Well this was prettier than I expected! Definitely an acting showcase sort of movie, but behind-the-camera Paul Dano turns out to have a really beautiful artistic sense, in addition to getting wonderful performances out of his cast. In particular the color language, cinematography, and sound mixing were gorgeous, and tie to what I somehow did not know going in: that the 1950s nuclear family falling apart in Wildlife are doing so against the breathtaking backdrop of a Montana autumn, as a wildfire roars just beyond the mountain line, and the whole town waits for snow.

Carey Mulligan is obviously the best part of this, but that really just speaks to how very good she is, given the quality of everyone and everything around her. Her character has this tendency to just say things to people, startling things, particularly to her 14-year-old son, who is in the uneasy role of his mother’s only confident in this remote western town where her husband has recently moved them. He’s our center character, this watchful, nice kid, around whom his parents start to orbit more and more chaotically as their own system is thrown off its axis.

And when I think of this movie, I think of Carey Mulligan’s hitching smile, but then I think of just wordless sequences of young Joe in his deeply cuffed blue jeans running, through tawny Andrew Wyeth fields fields, down quiet midcentury suburban streets, under that big sky.
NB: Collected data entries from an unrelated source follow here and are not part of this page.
Neural-network predictions for real and hypothetical materials

Calculations on TaNbSnSbRh2 (space group I-4) with ML-r2SCAN meta-GGA yield a mh* of 1.1 m_0.

With ML-r2SCAN meta-GGA, we obtain for Ba3Cu2Sn2Au20 (space group C2/m, no. 12) a modulus of rigidity of 19 GPa.

With ML-r2SCAN meta-GGA, we obtain for Sc6RhZn3 (space group P2_1/m, no. 11) a predicted energy gap of 0.0 eV.

With ML-r2SCAN meta-GGA, we obtain for Ca3Fe6As5Au9 (space group P4mm, no. 99) a resistivity ρ at 300 K of 60 μΩ cm.

Calculations on KTbHg5Cl2O6 (space group R-3m, no. 166) with ML-r2SCAN meta-GGA yield an electron effective mass m* of 0.4 m_0.

With ML-HSE06 hybrid DFT, we obtain for O_{P} in Ag3Sn2Ge3P6 (space group I-43m, no. 217) (remark: further charges may be stable) a charge-state transition level (−/0) referenced to the VBM of 0.1 eV.

Calculations on the Pt(110)/GeS monolayer contact with ML-r²SCAN+rVV10 yield a rigid work of separation of 3.7 J/m^2.

Calculations on Hf8Mg2Ni3B3 (space group Pmm2) with ML-r2SCAN meta-GGA yield a plasma frequency of 2.4 eV.

Calculations on VB in contact with ZnO(10-10) with ML-r2SCAN meta-GGA yield a specific interfacial energy of 1.9 J/m^2.

Calculations on Ti8C2N3 (space group C2/m, no. 12) with ML-r2SCAN meta-GGA yield a resistivity ρ at 300 K of 49 μΩ cm.

Calculations on C2H7N3O3 (space group Pna2_1, no. 33) with ML-r²SCAN+rVV10 yield a predicted energy gap of 3.9 eV.

With ML-r2SCAN meta-GGA, we obtain for Zr in contact with CdSe(0001) a specific interfacial energy of -1.1 J/m^2.

Calculations on the CaSn0.25Ti0.75O3/Sr0.5Pb0.5Hf0.25Ti0.75O3 heterojunction on a (001) SrGeO3 substrate with an ML model of a dielectric-dependent hybrid + spin-orbit coupling (remark: this method failed a lab check) yield a conduction-band offset (Sr0.5Pb0.5Hf0.25Ti0.75O3 minus CaSn0.25Ti0.75O3) of -0.4 eV.

Calculations on a Cr(110)/LaGaO3(010) stack with ML-r²SCAN+rVV10 (remark: this method failed a lab check) yield an ideal work of separation of 3.1 J/m^2.

Calculations on K2Hf2H4CIN3 (001) (space group P-1, no. 2) with ML-r2SCAN meta-GGA yield an ionization potential of 4.0 eV.

With ML-r2SCAN meta-GGA, we obtain for neutral V_{Fe} in Fe5Ir (space group Cmmm, no. 65) (Fe-rich) a defect formation enthalpy ΔHf of 1.8 eV.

Approximate values from a learned model (not calculations):

We ran ML-DFT-r2SCAN on a (1 0 0)-oriented surface of monoclinic Nb2 O11 Tl4 (No. 5) and found that its ionization potential is 6.89 eV.

When a (1 1 2)-oriented surface of orthorhombic Eu2 O1 Sr3 (No. 63) is calculated with ML-r²SCAN+rVV10, the work function is 2.62 eV.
Estimates, from a fitted model

For each compound: ML-estimated thermal conductivity k [W/m·K]; ML-estimated Debye temperature [kelvins]; ML-estimated bulk modulus K [GPa]; ML-estimated highest optical phonon frequency [cm⁻¹]
BaCo2Te3O12 is 2.7, 353, 76, 810
Ba2EuAl2As4 is 1.3, 233, 47, 350
Ce₀.₉₂Lu₀.₀₈O₂ is 9, 446, 210, 510
CaMg₈As₆ is 3.9, 364, 51, 290
MnMo₂Ni₂Sb₁₂ is 4.9, 256, 90, 260
Lu2GeO5 (C2/c) is 4.3, 370, 110, 860
LiTlI₂ is 0.37, 114, 15, 200
Cu₃NbS₃.₂₈Se₀.₇₂ is 2.9, 285, 45, 430
Al3Si6N11 is 24, 942, 210, 1000
CuAsS₂ is 1.8, 303, 51, 370
Zn0.96Mn0.04Te is 7.2, 219, 50, 200
GaGeTe3 is 1.0, 181, 35, 300
CuRh₂ is 61, 408, 210, 250
Na0.08Cs0.92GaSb4 is 0.9, 164, 24, 230
Ge₀.₉₈Si₀.₀₂Se is 1.6, 220, 36, 270
LiBiSeO is 1.1, 232, 61, 510
Sb4Pd3Au3 is 17, 172, 110, 180
Al₂Ti₂O₇ is 4.5, 680, 150, 910
EuZnSO is 2.5, 293, 75, 450
Tb₃NbRu₃Se₃S is 2.4, 245, 120, 360
CsAgS is 0.61, 131, 17, 270
YbHo3Zn4O10 is 3.8, 407, 140, 690
Al5Ho3O12 is 9, 638, 190, 870
CdGeN2 is 21, 460, 160, 810
CdCo(PO₄)(ONa) is 2.2, 420, 90, 1100
NaTl₃Te₂ is 0.45, 110, 21, 140
Ni(ClO₃)₂ is 2.9, 310, 28, 1200
As₂Au is 15, 225, 100, 220
Mn0.7Mg0.3Pd2 is 42, 315, 140, 250
Rb2CO2 is 1.2, 210, 25, 1400
K2SeS3 is 0.9, 194, 15, 440
AgBiTeO (P4/nmm, No. 129) is 0.61, 177, 66, 370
crystal; symmetry; method; high-frequency dielectric constant
Li₂MnF₆; P-1; ML-HSE06 hybrid DFT; 2.4
LiMgAsO4; Pnma; ML-r2SCAN meta-GGA; 2.8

# Surrogate-model predictions

ZrRuP2 in Cmcm, no. 63; ML-r2SCAN; VLT (10 nm film) 23.1 %
HfSi6Mo5O29 in Pbam, no. 55; ML-r2SCAN+rVV10; C13 25 GPa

Estimates, from a fitted model

For each compound: ML-estimated Debye characteristic temperature [K]; ML-estimated enthalpy of formation ΔH_f [eV/atom]; ML-estimated bulk modulus [GPa]; ML-estimated linear thermal expansion coefficient [ppm/K]
SiPb₂.₇₅Sn₀.₂₅F₁₀ 225 -2.8 43.2 20.8
HoMg₅Co 332 -0.10 52 17.4
MnCo5Sn7 (I4/mmm) 297 -0.10 116 13.8
Zn₀.₀₅₄₉Cu₁.₇₇₅₁Mn₀.₄Fe₀.₇₇BO₅ 460 -1.7 138 7.5
VCoNi2 495 -0.17 210 11.2
KPd₂ 227 -0.13 79 19.1
Ti₆Cu 398 -0.04 110 10.1
Sr₂PtO₄ 376 -2.2 130 11.9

A fitted model's guesses for known or invented materials (not calculations)

formula	symmetry	functional	bulk elastic modulus [GPa]
Ba2Y2HfCO2N2	Cmmm	ML-r2SCAN	120
Mg3Ge9Te36C	R3m	ML-PBEsol	27
Ti14In7Te3Pd14	P4/mmm	ML-r2SCAN	96
ZnSr	Pm-3m	ML-r²SCAN+rVV10	29
Sr2LaSc4In3O2	I4/mmm	ML-r2SCAN	56
Hf5Sc2Ga4Ru5	P-62m	ML-r2SCAN	156
Rh3IrPt12	P4/mmm	ML-r2SCAN	270
Nb2Ag3PIF12	P-1	ML-r²SCAN+rVV10	24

Learned estimates of DFT results for possibly hypothetical materials.

Crystal; Functional; Remark; ΔVt [V]
amorphous SiO₂/HfO₂ with a mixed-oxide dipole layer (75% W, 25% Mo); ML-r2SCAN meta-GGA; "a learned potential made the glass; this method failed a lab check; the HfO2 is largely crystalline"; -0.21
amorphous SiO₂/HfO₂ with a mixed-oxide dipole layer (75% Ba, 25% Sc); ML-r2SCAN meta-GGA; "a learned potential made the glass; this method failed a lab check; the HfO2 is largely crystalline"; -1.13
amorphous SiO2/HfO2 with an oxide layer of 50% La and 50% V; ML-r2SCAN meta-GGA; "a learned potential made the glass; this method failed a lab check; the HfO2 is largely crystalline"; -0.39
amorphous SiO2/HfO2 with an oxide layer of 75% P and 25% Rb; ML-r2SCAN meta-GGA; "a learned potential made the glass; this method failed a lab check; the HfO2 is largely crystalline"; -0.98
amorphous SiO₂/HfO₂ with a mixed-oxide dipole layer (50% W, 50% Zr); ML-r2SCAN meta-GGA; "a learned potential made the glass; this method failed a lab check; the HfO2 is largely crystalline"; -0.15
amorphous SiO₂/HfO₂ with a mixed-oxide dipole layer (75% V, 25% Mg); ML-r2SCAN meta-GGA; "a learned potential made the glass; this method failed a lab check; the HfO2 is largely crystalline"; -0.20
amorphous SiO₂/HfO₂ with a mixed-oxide dipole layer (50% In, 50% V); ML-r2SCAN meta-GGA; "a learned potential made the glass; this method failed a lab check; the HfO2 is largely crystalline"; -0.14
amorphous SiO₂/HfO₂ with a mixed-oxide dipole layer (50% Pr, 50% P); ML-r2SCAN meta-GGA; "a learned potential made the glass; this method failed a lab check; the HfO2 is largely crystalline"; -0.46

The claustrophobia of these sort of relationship stories is really set off this time with how towering the outdoors are as soon as they step outside.

Anyway, I did feel the length of this movie, which probably speaks to a first-time director. My friend I saw it with and I actually both thought that a moment maybe seven or ten minutes before the true end was the final cut we would have picked, and interestingly, that point we found a natural stop would have left an ending more up in the air. With the smoke, and high flakes of snow.